1,200 Ukrainian refugees already in Catalonia, with 2,000 beds ready
Red Cross sending three trailers of humanitarian aid expected to help 11,000 people in Eastern Europe
Around 1,200 refugees fleeing from the war in Ukraine are already in Catalonia, the government revealed on Tuesday.
They are arriving by car, bus, train, and at least 200 of them have come to Catalonia by plane. Most of them are women with children. Some have relatives or acquaintances in Catalonia that will take them in.
Cabinet spokesperson Patrícia Plaja said that on top of the 400 beds that were already made available shortly after the war broke out, another 2,000 will be ready in the near future, as well as more provided by the Spanish government.
Indeed, Catalonia will have one of the three largest reception centers for Ukrainians in Spain. The Spanish migration minister told Spanish radio station RNE on Monday that Madrid and Alacant (Alicante) will also have welcome centers, saying the three locations were "close to the main networks of the Ukrainian community," although the exact municipalities have not been disclosed.
Plaja also called on the public to help during this humanitarian crisis through NGOs and other organizations active on site in Eastern Europe.
Those willing to host minors without guardians have to start the process by sending an email to firstname.lastname@example.org. This is an email address to get in touch with Catalonia's child and teenager care department (DGAIA).
The government's equality department has also set up an email address for Ukrainians arriving in Catalonia: email@example.com. Psychological help, interpreters and legal advice are offered through this email address and the 012 hotline.
The email address firstname.lastname@example.org, set up by Barcelona's lawyers association (ICAB), is also available to provide legal advice for Ukrainians wanting to move to Catalonia. This is part of ICAB's 'Ukrainian Population Assistance', providing legal help not only to potential refugees, but also to NGOs and organizations willing to help in the region.

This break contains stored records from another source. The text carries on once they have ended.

Neural-network predictions (not calculations).

With ML-HSE, we obtain for Co₄B₂AsPSe₁₂ in C2, No. 5 an estimated band gap of 1.29 eV.

With ML-r2SCAN+rVV10, we obtain for KCdP in P4/nmm, No. 129 an estimated band gap of 0.97 eV.

Calculations on Sr₆TmSc(BO₃)₆ in R3̄, No. 148 with ML-r²SCAN (remark: 4f levels left out) yield an estimated band gap of 5.37 eV.

With ML-HSE06 with spin–orbit coupling, we obtain for In0.3125Al0.375Ga0.3125N/In0.0625Al0.0625Ga0.875N on Al0.625Ga0.375N(10−10) (remark: this method failed a lab check) an electron barrier from the first layer into the second of 0.37 eV.

With ML-r2SCAN and r2SCAN+rVV10, we obtain for SiTe₂ in P2₁/c, No. 14 an electronic permittivity of 7.58.

With ML-r²SCAN, we obtain for a single Mo ↔ Sn site swap in MoSn₂ in I4/mmm, No. 139 (charge: 0) an energy to exchange two nearby atoms of 3.61 eV.

Calculations on monolayer WSSe (S side down) on Mo(110) with ML-r2SCAN+rVV10 with HSE06 band edges (remark: this method failed a lab check) yield an electron barrier of 0.62 eV.

With ML-r2SCAN+rVV10, we obtain for AlHgUBr6 in P312 an electron effective mass of 12.9 electron masses.

With ML-r²SCAN, we obtain for Ti₉S₂ in Pbam, No. 55 a plasma frequency of 1.51 eV.

Calculations on the (130) surface plane of Ag₂HgI₂ in C2/m, No. 12 with ML-r²SCAN yield an ionization energy of 5.70 eV.

Calculations on a-SiO₂/(Lu,Nd)Ox/a-HfO₂ (Lu:Nd = 75:25 in the interlayer) with ML-r²SCAN (remark: a learned potential made the glass; this method failed a lab check; the HfO2 is largely crystalline) yield a threshold shift of -0.326 V.

With ML-r²SCAN, we obtain for Ba₆Sr₂Si₄IrPd₇ in P4̄m2, No. 115 a bulk modulus of 39.6 GPa.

100 child refugees from Nikopol orphanages
Some non-governmental organizations are making efforts to welcome Ukrainians. Around 100 child refugees from the Ukrainian city of Nikopol will be welcomed to Catalonia from Wednesday.
TANU, a charity based in Terrassa that has managed programs bringing children from Nikopol to Catalonia since 1999, has launched a special initiative to find foster homes to take in refugees from orphanages in the city.

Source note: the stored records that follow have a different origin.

# Properties predicted by machine learning for known or invented materials (not simulated directly)

- KLiF3 in Pnma, (100) surface: ML-r2SCAN meta-GGA surface energy 0.38 J/m2
- Sr4Ca4CePuO12 in R-3c: ML-r2SCAN meta-GGA (remark: without LO-TO splitting) highest zone-center phonon 596 cm-1
- melt-quenched amorphous Y0.5Pb0.44Mg0.06O1.25: ML-r²SCAN with HSE06's shift (remark: a learned potential made the glass; this method failed a lab check) predicted Tauc gap 2.88 eV
- Al impurity in W at T = 750 K: ML-r2SCAN meta-GGA free energy of segregation to grain boundaries -0.54 eV
- ThTl3As10ClO28 in No. 12, interstitial thorium (Th_i) diffusion, ion charge: 2, path: the easiest: ML-r²SCAN on a learned potential's paths migration barrier 2.36 eV
- Bi8SiF6 in P422: ML-r2SCAN meta-GGA hole mass 0.77 m_e
- melt-quenched amorphous Ga17Ge18Se6Te59: ML-r²SCAN+rVV10 (remark: a learned potential made the glass) formation energy -0.12 eV/atom
- Ta-terminated Ta2N(10−11) (ε-Fe2N structure)–W(110) interface: ML-r²SCAN+rVV10 (remark: this method failed a lab check) work of separation 5.20 J/m²
- OsO2/6H-SiC(0001): ML-r2SCAN meta-GGA interface energy -3.22 J/m²
- Tl2MoO6 in No. 14: ML-r2SCAN meta-GGA formation energy -1.32 eV/atom
- β-Ga2O3/β-Al1.25In0.5Ga0.25O3 on β-AlGaO3(−201): an ML model of a dielectric-dependent hybrid with spin–orbit coupling (remark: this method failed a lab check) hole barrier from the first layer into the second -0.17 eV
- NiSi2(110) deposited on Pd3P2S8(0001): ML-r²SCAN+rVV10 (remark: this method failed a lab check) work of separation 0.26 J/m²
- Mg2GeS4 in No. 227: ML-r2SCAN meta-GGA mean linear thermal expansion at 300 K 10.4 ppm/K
- BaLaAl3O7 in No. 35: ML-r²SCAN, quasi-harmonic to first order mean linear thermal expansion at 300 K by r2SCAN 6.6 10⁻⁶/K
- (10-13) InSbSeS2 surface in No. 156: ML-r²SCAN+rVV10 surface energy 0.39 J/m2
- ScNi2 in Cmcm, Ni migration by the vacancy mechanism, path: the easiest: ML-r²SCAN on a learned potential's paths migration barrier 0.87 eV
- bilayer PbBi2Se4: ML-r²SCAN+rVV10 (remark: this method failed a lab check) work of separation 0.294 J/m²
- KNbO3/PbSnO3 on BaTiO3(001): an ML model of a dielectric-dependent hybrid with spin–orbit coupling (remark: this method failed a lab check) hole barrier from the first layer into the second -0.39 eV
- monolayer α-In2Se3 (tetrahedral In down) on Cu(110): ML-r²SCAN+rVV10 unrelaxed work of separation 0.92 J/m²
- Rb3In2I5 in No. 12: ML-r²SCAN+rVV10 electron effective mass 0.61 m_e
- (10-11) La2Pd5Au12 surface in No. 166: ML-BEEF-vdW, on RPBE's structures adsorption energy of H by BEEF-vdW -0.17 eV
- rubidium cadmium trichloride in No. 62: ML-r²SCAN+rVV10 formation energy -1.81 eV/atom
- interface between crystalline CrTl and a-ZrO2: ML-r2SCAN meta-GGA (remark: a learned potential made the glass) unrelaxed work of separation 1.02 J/m²
- amorphous Ti58C36Nb6 oxide: ML-r2SCAN meta-GGA (remark: a learned potential made the glass) static dielectric constant 17.5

Temporary custody has already been given to families who have offered to help, many of whom have previously taken in children via TANU.
The majority of the boys and girls arriving already have a basic level of Catalan or Spanish, as many of them have stayed with Catalan host families during Christmas and summer vacations, as part of the NGO's program.
On this occasion, however, the war in Ukraine means that they will stay in Catalonia for as long as necessary, until it is safe for them to return.
Red Cross sends three trucks to Hungary
The Red Cross is also working to welcome refugees, as well as sending humanitarian aid.
On Tuesday, the NGO sent three trailers from Catalonia with 1,600 blankets, 5,000 plastic tarpaulins, 1,913 cooking kits and other specialized material that Red Cross has used before in conflicts.
It is the third time that the organization has sent trucks with humanitarian aid from Spain – in total, 15 lorries will have been sent in these past two weeks.
The trucks began their journey by road from Sant Martí de Tous, in central Catalonia, and will travel to Hungary, where an International Federation of Red Cross and Red Crescent Societies (IFRC) hub is located. From there, the material will be distributed to those in need in Ukraine, Hungary, Poland, Romania, Moldova, Russia and Slovakia.
Spanish government simplifies bureaucracy for refugees
The Spanish government is also easing the arrival of refugees, simplifying the bureaucracy they have to go through.
The cabinet meeting on Tuesday agreed that Ukrainians will be able to "directly" obtain residence and work permits.
This is a temporary measure that applies to those fleeing from war, but also to those who were in Spain prior to February 24 and cannot return to their country now.